People Person

“I’m a people person.” That’s what he said. He was about 68 years old sitting solo at a table at an isolated winery/brewery drinking a beer and reading a local paper. “Where’re y’all from?” he interrupted as my husband and I were engaging with the owner of the winery and starting our wine tastings.  “NC” was all we got out before he started down a path of storytelling and don’t-mean-to-offend-you joke telling. He didn’t ruin our experience, but he certainly didn’t enhance it. He just seemed like a lonely older person who needed to be seen and heard.

But then he made a mind-boggling declaration, “I’m a people person.” He went on to say, “I can’t help it, I just am.” Letting us know he had no need to apologize for being such a great guy and loving people so much. He actually said, “I love people.” My husband and I gave each other the raised eyebrows surprise look, bought a couple bottles of wine, said our goodbyes and headed out the door. We chatted a little bit in the car, and I shared with my husband why I was surprised at what the man had said.

When someone says they are people person, I assume they mean that they are interested in others… in learning about them… their stories… who they are…where they’ve been…where they’re going. That they are curious, but not judgmental about others. That they’d rather listen and learn than talk about themselves. That they don’t use questioning to get their own point across or to feign interest.

I don’t think this man is a “people person.” I think he is a “me person,” who is not very socially adept. Of course, I only met the guy one time, so maybe I’m being judgmental.
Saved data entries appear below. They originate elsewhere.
niobium diantimonide in C2/m, #12, free holes by r2SCAN+SOC (remark: The undoped crystal's own electrons and holes change the coefficient by 10 μV/K or more up to 10²⁰ per cm³ at 300 K, up to 10²¹ at 600 K and up to 10²¹ at 900 K, and the second set's often at heavier doping and lower temperature too. Those values, of which some even have their sign reversed, hang on the overlap, and on giving electrons and holes the same relaxation time. HSE06 gives these bands no gap) => maximum power factor divided by relaxation time at 300 K 3.7 ×10¹⁰ W/(m K² s), maximum power factor divided by relaxation time at 600 K 11 ×10¹⁰ W/(m K² s), maximum power factor divided by relaxation time at 900 K 15 ×10¹⁰ W/(m K² s)
YRhO3 in Pnma, #62, for T = 600 K by r2SCAN => intragranular κ_lat along the a axis (grain size 100 nm) 2.9 W/mK, b-axis κph within one 100 nm crystallite 2.2 W/mK, κL ∥ c (within one 100 nm grain) 1.9 W/mK
barium digermanide in Pnma, #62 by r2SCAN => high-frequency relative permittivity 11.5, ionic contribution to the dielectric constant 7.19, refractive index (RI) 3.40, refractive index anisotropy (Δn) 0.106, below-bandgap Fresnel reflectance 0.297, electronic polarizability 17.1 Å³ per formula unit
GeNb2O6 in Cc, #9, free holes by HSE06+SOC => thermoelectric power at 900 K and a carrier density of 1e+18 cm⁻³ 734 μV/K, thermoelectric power at 900 K and a carrier density of 1e+19 cm⁻³ 536 μV/K, thermoelectric power at 900 K and a carrier density of 1e+20 cm⁻³ 338 μV/K, thermoelectric power at 900 K and a carrier density of 1e+21 cm⁻³ 148 μV/K
Hf2V3Ni in R-3m by r2SCAN => ħω_p,a 3.5 eV, plasma energy along the c axis 2.8 eV
strontium orthotellurate in P21/c, #14 by r2SCAN => frequency of the highest phonon mode 710 cm⁻¹, highest zone-center longitudinal optical phonon frequency 710 cm⁻¹, DOS-weighted average phonon frequency ωav 313 cm⁻¹, ΘD from the first moment of the phonon DOS 600 K, max. phononic bandgap width 93 cm⁻¹, zero-point energy (ZPE) 58.1 meV/atom
SrTiTeO6 in P-31c, #163 by r2SCAN => 298 K rms displacement ⟨u_c²⟩^(1/2) of oxygen atoms 0.094 Å, rms thermal displacement of O atoms normal to the c axis at 298 K 0.090 Å
HfOSe in P213, #198 by r2SCAN => maximum polar-mode LO frequency ωLO 578 cm⁻¹
CaTi2O5 in Pbam, #55 by r2SCAN => rms vibrational amplitude of calcium along a single axis at T = 298 K 0.084 Å, rms vibrational amplitude of titanium along a single axis at T = 298 K 0.067 Å, rms vibrational amplitude of oxygen along a single axis at T = 298 K 0.082 Å
SbSe2 in C2/m by r2SCAN+rVV10 => rms vibrational amplitude of antimony along a single axis at T = 0 K 0.045 Å, rms vibrational amplitude of selenium along a single axis at T = 0 K 0.047 Å
RbMgAuSe2 in Cmme, #67 by r2SCAN+rVV10 => RMS atomic displacement (Rb, a axis, 298 K) 0.201 Å, rms displacement of Rb along the b axis at 298 K 0.176 Å, 298 K rms displacement ⟨u_c²⟩^(1/2) of rubidium atoms 0.159 Å, RMS atomic displacement (Mg, a axis, 298 K) 0.129 Å, rms displacement of Mg along the b axis at 298 K 0.136 Å, 298 K rms displacement ⟨u_c²⟩^(1/2) of magnesium atoms 0.188 Å
SrGa4S7 in Pmn21, #31, for T = 300 K by r2SCAN => median mean free path of heat carriers 20 nm, median phonon group velocity (heat-carrying modes) 1.6 km s⁻¹, median lifetime of heat-carrying phonons 11 ps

Computed values

| Crystal | Symmetry | Method | Calculated band gap [eV] |
|---|---|---|---|
| Bi₂(SeO₃)₂(SeO₄) | C2/c | r2SCANh | 4.94 |
| Ba₃Ta₂O₈ | R3̄m | r2SCANh | 6.03 |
## HfMnRu<sub>2</sub> (space group P4/mmm, #123)
optB86b-vdW results
calculated band gap: 0.00 eV

## Sr<sub>3</sub>Ga<sub>3</sub>Ge<sub>2</sub>SbO<sub>14</sub> (space group P321, #150), +1.5% biaxial strain in the (0001) plane
evGW@r2SCAN results
calculated band gap: 6.13 eV

## Cu2Sb-type MnAlGe (space group P4/nmm), +2% uniaxial strain along [001]
PBEsol+DMFT results
calculated band gap: 0.00 eV
measured: unstrained MnAlGe (P4/nmm): band gap = 0 eV (metallic, no gap)

## ordered In<sub>0.2</sub>Al<sub>0.8</sub>Sb (space group I-4m2, #119)
HSE06 results
calculated band gap: 1.69 eV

Maybe I’m jumping to conclusions. Maybe I have him all wrong. Too bad first impressions are so – well – impressionable.

Lots of people in fundraising claim to be people persons. But are they really?  People persons are socially competent, which isn’t just about being popular with your peers or your colleagues. Social competence is about accurately reading people and situations that are unfamiliar to you and choosing appropriate interaction strategies for achieving goals, like assimilation, or group cohesion, or fun and lightness, or space for others to shine. It’s not a one trick pony, like being friendly or out-going. It’s a complex set of high level skills that includes inhibiting your own needs for the spotlight.

If you’re not really a people person, that certainly doesn’t mean you’re not a good person who wants to help others. But if you want to be a top performer at the task of helping others, practicing people-person skills will take you a long way to attaining that goal.